YOUR INSTRUCTIONS » According to the letter from Sydney, at which university does the German man she met on the bus work as a professor?

━━━ PASSAGE ━━━

Sunday, April 27, 2014

Praying for Rain

Sydney sent a little note to us saying next weeks letter won't come until Weds, Tuesday night for us.  It's a Korean holiday coming up the first week in May.  So her mission president moved her p-day.    We used to experience something similar in Japan.  It's called golden week there.  So don't think we forgot you next week, it will just be delayed.  



Happy Birthday, Grandpa Gray! You're getting so old, but I still love you!! I hope you had a happy day!

And...the lists are back.

1. We met Gongju's only German man this week! We were just sitting on the bus going to Sejong and I saw this man sitting across the aisle who had Andy Serkis's face and the 11th Doctor's fashion sense and immediately thought, "Where in the world did you come from?" Turns out he's a German professor at Gongju University and has had dinner with the elders a few times over the years, but doesn't really have any interest in the gospel. We had a nice, but awkward chat over the course of our bus ride, but after I got off the bus I was so grateful that the majority of my random conversations with strangers do not happen in English. At least in Korean, I can be the cute, ditsy American trying to speak a hard language. In English, I just sound like an idiot. I think over the course of our ten minute conversation, I said the word "awesome" at least fifteen times. Ugh. Fail. My companion and I had a good laugh later though trying to imitate his fancy accent.

━━━ GIVEN INFORMATION ━━━

[MACE-MPA-0 (machine-learned potential)] rhombohedral Tl2MgN2 in R-3m (remark: without LO-TO splitting): highest zone-center phonon = 448 cm⁻¹
[SevenNet-l3i5 (machine-learned potential)] AlNbO4 in P21 (remark: without LO-TO splitting): highest zone-center phonon = 784 cm⁻¹
[PBEsol] InGa2AlAs4 in P-4m2, -3.6% uniaxial strain along [100] (remark: without LO-TO splitting): highest zone-center phonon = 376 cm⁻¹
[PBEsol] L12 ZnPt3, same cell size and shape as Pt3Ag (remark: without LO-TO splitting): highest zone-center phonon = 175 cm⁻¹
[MACE-MPA-0 (machine-learned potential)] tetragonal Ni6CoMn in P4/mmm (remark: without LO-TO splitting): highest zone-center phonon = 256 cm⁻¹
[r2SCAN] CdZnSSe in Pmm2 (remark: without LO-TO splitting): highest zone-center phonon = 269 cm⁻¹
[MACE-MPA-0 (machine-learned potential)] NaLiTa2O6 in R3 (remark: without LO-TO splitting): highest zone-center phonon = 917 cm⁻¹
[PBE] rhombohedral ordered Na0.5Li0.5Cl0.5Br0.5 in R3m, ε = -2.25% along [0001], all other strain components zero (remark: without LO-TO splitting): highest zone-center phonon = 292 cm⁻¹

First-principles data

- rhombohedral bismuth ferrite, -2% biaxial strain parallel to (10-10): MS-B86bl magnetic moment per atom 0.00 Bohr magnetons per atom; vs expt.: BiFeO3 (perovskite): saturation moment per atom = 0.01 μB (in a saturating field, 5 K, weak ferromagnetism of canted antiferromagnet, epitaxial film, SQUID magnetometry)
- orthorhombic Ni2SrSi2N (Fmmm): HSE06 mean density of states in a window of roughly ±0.4 eV centred on EF 0.258 states/eV per atom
DFT (r2SCAN) gives an O atom (bonded to 1 In, 2 Ga and 1 Zn; 2.82 Å from the defect) at interstitial H (charge -1; as H on metal; nearest metals Ga at 1.6 Å, Zn at 2.5 Å, Zn at 2.8 Å, Ga at 3.1 Å and Ga at 3.2 Å) in amorphous InGaZnO4 (cooled at 270 K/ps) (remark: not checked against measurements; a learned potential made the glass; usually not the lowest form at this charge; without the cell's charged background, about 0.2 eV higher per unit of positive charge; with the core hole its sign may differ) an initial-state O 1s core-level shift (CLS) from the mean O binding energy in the defect-free film of 0.06 eV and an initial-state chemical shift of the O 1s XPS binding energy from the same atom's defect-free value of -0.02 eV.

━━━

ANSWER TO THE PROBLEM » Gongju University